Just thought I’d chime in on this thread as well as I’ve been dealing with this big time. I’ve been trying to use a PLA support interface with PETG, and the PETG layers after laying down the PLA interface always break. I upped purge volume to 999 for all slots and the strength definitely does improve. Another thing that did seem to help was changing out the nozzle wiper to a silicone wiper. I tested this by using the auto calculated purge volumes with and without the silicone wiper and I had fewer failures when using the silicone wiper. You can tell that there is some definite contamination going on, because the side of the object (printed in PETG) has some slight sheen differences when changing from PLA > PETG. These sheen differences become less with a higher purge volume. I wish it was possible to increase the purge volumes even more. If you’re just using a different filament for the interface it isn’t a huge loss of material and it would ensure layer adhesion strength. For now I just run max purge volume and turn down the outer layers to 50mm so the sheen difference isn’t noticeable. This allows for strong layer adhesion and the part to look good.
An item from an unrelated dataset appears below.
{"subject": "A step of wet etching: the Si–Cl bond of Si(OSiH₃)₂(OH)–Cl, attacked in water by F⁻, with 3 further water molecules", "context": "The cluster is a free molecule that stands for one site of SiO₂ with leftover Cl, with no lattice to hold it. The etchant is met in ammonium fluoride and buffered HF. Clusters and etchants are crossed systematically, so this needn't be a workable etch, and one step's rate isn't a film's etch rate.", "cluster_smiles": "O[Si:1](O[SiH3])(O[SiH3])[Cl:2]", "etchant_smiles": "[F-:3]", "numbered_atoms": "1 is the centre, 2 leaves it, and 3 or an atom like it attacks. Protons on N, O, S and halogens are free to move, so the names are of the starting forms.", "total_charge": -1, "method": {"search": "A learned potential (OrbMol-v2), with a correction for the solvent that we fitted to DFT, searched at random for the complexes, intermediates and saddles, with protons passing directly or by way of the other molecules. It kept only paths on which the named etchant breaks the named bond, though a water may bind the centre too, and which leave the cluster's other bonds whole. So an attack by another of the molecules, on another bond or on a capping group may be faster. Most of that search ran on a quicker network that we taught to copy the potential, which then refined the lowest. All structures are closed shells, so no path by way of radicals, or of the solid's own electrons and holes, was searched.", "structures_and_vibrations": "B3LYP-D4 in PySCF, in a C-PCM continuum of water with SMD's radii (but at least 2 Å for metals), then converged the lowest candidates, followed each saddle downhill to both its ends by relaxations in short steps, and gave the vibrations, by differences of its forces. Its basis is def2-SVP on H to F, and def2-TZVP on heavier atoms without the main groups' f functions,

Curious did you experiment with the wall order and increasing the infil percentage and line width. If for example you chose infill/inner/outer and a larger line width, the infill would help to clean any reminants from the hotend after purge and because infill is random, any remenant of the support interface material would be spread throughout the infill. Then by theory, the inner and outer walls should be clean base material with the correct strength and bond.
For example on my klipper CoreXY slicing with Superslicer, I run a 160% infill line width and 105% perimeters (using a 0.4mm nozzle) . This gives me thick strong infil and very strong parts coupled with 4-5 outer perimeters, even when printing multiple objects.